Of course many citizens really needed the money, but many of those who did not made purchases that would have been unreasonable otherwise. This caused a surge in retail spending that is now being reversed.
Retail spending is now coming down to more reasonable levels.
With that, the stimulus checks also influenced inflation readings higher. The buyers who were using stimulus checks did not care as much about price, because they did not earn the money they were spending. If you don’t work for it, it often does not mean as much.
Not surprisingly, as the free money from stimulus checks is exhausted (it only has a very short half-life) the influence on retail sales dissolve, and the inflation pressures abate. This is exactly what we are seeing in the recent data.

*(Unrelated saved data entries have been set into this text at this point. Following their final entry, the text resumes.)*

- Sr2Pd4NiGe3 (P-4m2): ML-r2SCAN shear modulus μ 24.9 GPa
1. Zn4HfN4 in P6_3cm, hexagonal, Vac_N[0] defect, N-rich: ML-r²SCAN defect formation enthalpy ΔH_f 1.88 eV
2. CaGaSe in Pnma, orthorhombic, Vac_Ga[0] defect, Ga-rich: ML-r²SCAN defect formation enthalpy ΔH_f 0.16 eV
3. HgMo6S8 in P-1, triclinic, Vac_S[0] defect, S-rich: ML-r²SCAN defect formation enthalpy ΔH_f 2.65 eV
4. MgFeO3 in Pnma, orthorhombic, Vac_O[0] defect, O-rich: ML-r2SCAN+U defect formation enthalpy ΔH_f 0.86 eV
5. Nb7Mn6 in R-3m, neutral Mn vacancy, Mn-rich: ML-r²SCAN defect formation enthalpy ΔH_f 2.26 eV
6. ordered Sn0.25Ge0.75I2 in R-3m, rhombohedral, Vac_I[0] defect, I-rich: ML-r2SCAN+rVV10 defect formation enthalpy ΔH_f 2.27 eV
7. BaGa4O7 in C2/c, neutral O vacancy, O-rich: ML-r²SCAN defect formation enthalpy ΔH_f 4.01 eV
8. SbCuTe2 in P2/m, monoclinic, Vac_Cu[0] defect, Cu-rich: ML-r²SCAN defect formation enthalpy ΔH_f -0.10 eV
9. LaNi2AsN in Cmcm, orthorhombic, Vac_N[0] defect, N-rich: ML-r²SCAN defect formation enthalpy ΔH_f 1.48 eV
10. Hf3Au4Bi4 in Cm, monoclinic, Vac_Bi[0] defect, Bi-rich: ML-r²SCAN defect formation enthalpy ΔH_f 2.09 eV
11. LaPdZn3 in Cmcm, neutral La vacancy, La-rich: ML-r²SCAN defect formation enthalpy ΔH_f 3.67 eV
12. BaHfF6 in P2_1/c, monoclinic, Vac_F[0] defect, F-rich: ML-r²SCAN defect formation enthalpy ΔH_f 6.53 eV
13. BiAuO3 in Pnma, neutral Bi vacancy, Bi-rich: ML-r²SCAN defect formation enthalpy ΔH_f 5.82 eV
14. InGeSe in P-3m1, trigonal, Vac_Se[0] defect, Se-rich: ML-r2SCAN+rVV10 defect formation enthalpy ΔH_f 2.74 eV
15. LaTaO4 in P2/c, monoclinic, Vac_O[0] defect, O-rich: ML-r²SCAN defect formation enthalpy ΔH_f 6.28 eV
16. GaMo3N5 in P1, triclinic, Vac_Mo[0] defect, Mo-rich: ML-r²SCAN defect formation enthalpy ΔH_f 3.75 eV
17. ZrNiSi2 in P2/m, monoclinic, Vac_Ni[0] defect, Ni-rich: ML-r²SCAN defect formation enthalpy ΔH_f 1.92 eV
18. Mg2Ti3N2 in P-3m1, trigonal, Vac_N[0] defect, N-rich: ML-r²SCAN defect formation enthalpy ΔH_f 4.33 eV
19. SrMg(SO4)2 in R-3, neutral Sr vacancy, Sr-rich: ML-r²SCAN defect formation enthalpy ΔH_f 12.16 eV
20. ZrTe3O8 in Ia-3, neutral Te vacancy, Te-rich: ML-r²SCAN defect formation enthalpy ΔH_f 6.01 eV
21. Ba2ZnReO6 in I4/m, tetragonal, Vac_O[0] defect, O-rich: ML-r²SCAN defect formation enthalpy ΔH_f 4.41 eV
22. K2ZnO2 in I4/mmm, tetragonal, Vac_K[0] defect, K-rich: ML-r²SCAN defect formation enthalpy ΔH_f 3.58 eV
23. Cd3BeS4 in I-42m, neutral S vacancy, S-rich: ML-r2SCAN+rVV10 defect formation enthalpy ΔH_f 2.85 eV
24. ordered Hf0.25Ti0.75O in Pm-3m, cubic, Vac_O[0] defect, O-rich: ML-r²SCAN defect formation enthalpy ΔH_f 5.31 eV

Today’s retail sales data supports recent changes to inflation pressures too.
Stimulus checks not only influenced spending and inflation, but they also influenced the stock market. Many citizens who did not need the money and who did not choose to spend it made investments into the stock market instead. This was tangible at the time, and it did not require a Random Walk.
Arguably, the free money allowed MEME conditions in stocks like GameStop (NYSE: GME) and AMC Entertainment Holdings (NYSE: AMC) to exist, and it strongly influenced the Russell 2000 Index (INDEXRUSSELL: RUT). Smaller investors often are attracted to small cap stocks, like those in the Russell 2000, so not unlike prices and inflation pressures associated with stimulus checks, the Russell 2000 was an initial beneficiary as well, but that’s not the only correlation.
The Russell 2000 fell like Retail Sales and Inflation Data, but it came first.
The Russell 2000 fell by as much as 10% after the retail buying surge associated with the last stimulus checks was finished. This happened as the other markets, like the S&P 500 INDEX (INDEXSP: .INX), hit all time highs over and over. The decline in the Russell 2000 was a tell, it came first because stocks act in real time and the data is not delayed, and it told us that the retail investor was done. Now the new Retail Sales and Inflation data support the notion that the benefits of that free money program are officially dissolved.
The government allowed our country to go into deeper debt for a temporary boost in retail sales, and there was very little reward from that effort now that the dust has settled.